[Task to carry out]:
From the page on queues, list every aspect that the "Simple vs Circular Queue" table compares.

[Page extract]:
Topic 5

Queue

FIFO — First In, First Out

A queue is like a line at a counter. First person gets served first.

Operations: enqueue() — add at rear, dequeue() — remove from front

Simple Queue problem: Spaces before front are wasted after dequeue.
Solution: Circular Queue — uses % size to wrap around.

Simple Queue

front↓

rear↓

Circular — wrapped

front↓

rear↓

Simple vs Circular Queue

Aspect	Simple Queue	Circular Queue
isFull()	rear == size - 1	(rear+1) % size == front
isEmpty()	front == -1 \|\| front > rear	front == -1
Enqueue	arr[++rear]	rear = (rear+1) % size
Dequeue	front++	front = (front+1) % size
Space reuse	❌ Wasted	✅ Wraps around
Last element	front > rear = empty	front = rear = -1

🧠

% is the magic! (rear+1) % size wraps 4 back to 0 when size is 5.

🧠

Both start at front = rear = -1. First enqueue sets front = 0.

[Provided data]:
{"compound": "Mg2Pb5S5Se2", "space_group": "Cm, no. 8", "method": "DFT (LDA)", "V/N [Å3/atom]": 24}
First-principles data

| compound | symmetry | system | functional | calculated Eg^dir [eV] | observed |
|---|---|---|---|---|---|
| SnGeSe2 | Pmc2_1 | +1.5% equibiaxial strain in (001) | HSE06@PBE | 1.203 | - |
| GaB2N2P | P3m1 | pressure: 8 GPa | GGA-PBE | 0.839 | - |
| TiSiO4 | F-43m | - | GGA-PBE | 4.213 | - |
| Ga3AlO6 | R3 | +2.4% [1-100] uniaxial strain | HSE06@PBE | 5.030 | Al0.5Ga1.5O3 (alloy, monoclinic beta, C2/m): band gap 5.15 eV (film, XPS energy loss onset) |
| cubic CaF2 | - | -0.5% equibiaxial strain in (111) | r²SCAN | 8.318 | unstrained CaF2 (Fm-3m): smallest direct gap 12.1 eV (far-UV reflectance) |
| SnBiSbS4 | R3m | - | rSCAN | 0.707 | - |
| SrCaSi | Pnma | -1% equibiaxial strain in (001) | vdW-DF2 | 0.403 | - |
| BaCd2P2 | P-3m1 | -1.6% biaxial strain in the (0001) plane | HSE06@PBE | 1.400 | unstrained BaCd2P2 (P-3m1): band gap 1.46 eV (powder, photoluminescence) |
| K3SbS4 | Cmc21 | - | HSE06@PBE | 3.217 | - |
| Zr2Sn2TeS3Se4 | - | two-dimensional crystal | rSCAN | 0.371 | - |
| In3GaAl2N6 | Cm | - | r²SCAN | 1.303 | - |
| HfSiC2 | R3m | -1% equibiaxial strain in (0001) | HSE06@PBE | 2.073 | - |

...

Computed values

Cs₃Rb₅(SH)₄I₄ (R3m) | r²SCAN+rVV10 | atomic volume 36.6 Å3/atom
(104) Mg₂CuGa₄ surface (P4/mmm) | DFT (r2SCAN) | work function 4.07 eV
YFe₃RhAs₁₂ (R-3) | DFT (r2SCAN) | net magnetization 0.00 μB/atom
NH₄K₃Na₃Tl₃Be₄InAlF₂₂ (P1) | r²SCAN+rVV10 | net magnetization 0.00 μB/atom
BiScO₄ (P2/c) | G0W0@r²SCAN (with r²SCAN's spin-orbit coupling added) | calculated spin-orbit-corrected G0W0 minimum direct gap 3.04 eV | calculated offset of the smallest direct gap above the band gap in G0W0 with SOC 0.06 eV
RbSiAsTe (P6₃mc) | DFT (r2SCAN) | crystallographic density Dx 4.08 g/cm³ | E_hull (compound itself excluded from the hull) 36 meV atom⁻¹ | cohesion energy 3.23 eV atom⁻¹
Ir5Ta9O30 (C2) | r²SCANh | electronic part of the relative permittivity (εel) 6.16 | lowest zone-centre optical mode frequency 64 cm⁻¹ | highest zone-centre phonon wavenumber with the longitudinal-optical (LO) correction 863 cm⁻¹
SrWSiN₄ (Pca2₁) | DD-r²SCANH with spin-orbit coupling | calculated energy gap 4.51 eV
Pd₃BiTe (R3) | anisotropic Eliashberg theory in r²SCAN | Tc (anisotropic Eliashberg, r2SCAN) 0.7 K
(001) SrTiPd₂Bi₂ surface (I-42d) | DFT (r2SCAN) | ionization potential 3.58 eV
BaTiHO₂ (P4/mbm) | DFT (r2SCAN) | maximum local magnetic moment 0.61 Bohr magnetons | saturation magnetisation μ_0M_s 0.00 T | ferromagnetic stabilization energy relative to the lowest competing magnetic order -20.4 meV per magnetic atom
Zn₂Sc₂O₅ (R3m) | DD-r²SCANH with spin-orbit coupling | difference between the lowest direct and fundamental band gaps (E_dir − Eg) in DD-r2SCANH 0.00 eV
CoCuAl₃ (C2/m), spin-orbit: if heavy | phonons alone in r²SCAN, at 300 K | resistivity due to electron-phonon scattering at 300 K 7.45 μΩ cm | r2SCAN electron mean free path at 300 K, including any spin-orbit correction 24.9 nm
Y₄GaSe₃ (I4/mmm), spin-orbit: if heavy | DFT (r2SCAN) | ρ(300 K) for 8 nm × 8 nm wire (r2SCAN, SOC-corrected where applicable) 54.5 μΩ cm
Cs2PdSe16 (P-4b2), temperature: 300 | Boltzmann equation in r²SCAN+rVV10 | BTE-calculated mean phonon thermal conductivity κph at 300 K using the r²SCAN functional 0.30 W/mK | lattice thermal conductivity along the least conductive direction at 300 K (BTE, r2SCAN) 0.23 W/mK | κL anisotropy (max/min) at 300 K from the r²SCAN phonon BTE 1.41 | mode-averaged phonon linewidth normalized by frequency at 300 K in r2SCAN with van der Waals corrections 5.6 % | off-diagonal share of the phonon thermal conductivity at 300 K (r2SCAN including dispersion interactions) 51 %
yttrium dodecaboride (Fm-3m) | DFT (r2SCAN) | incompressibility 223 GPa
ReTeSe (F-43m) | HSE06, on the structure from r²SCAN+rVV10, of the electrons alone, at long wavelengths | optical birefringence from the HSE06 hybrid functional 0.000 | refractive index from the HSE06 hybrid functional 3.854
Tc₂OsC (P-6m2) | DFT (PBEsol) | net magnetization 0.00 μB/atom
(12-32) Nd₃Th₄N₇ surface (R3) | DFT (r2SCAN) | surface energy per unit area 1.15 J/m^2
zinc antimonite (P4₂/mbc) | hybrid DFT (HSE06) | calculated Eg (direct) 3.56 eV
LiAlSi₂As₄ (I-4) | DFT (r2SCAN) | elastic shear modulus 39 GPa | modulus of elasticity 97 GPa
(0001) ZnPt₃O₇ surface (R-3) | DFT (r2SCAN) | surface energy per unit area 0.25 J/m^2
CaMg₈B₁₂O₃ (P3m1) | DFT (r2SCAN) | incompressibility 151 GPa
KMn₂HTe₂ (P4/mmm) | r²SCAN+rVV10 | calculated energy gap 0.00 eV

[Exercise response]:
isFull(), isEmpty(), Enqueue, Dequeue, Space reuse, Last element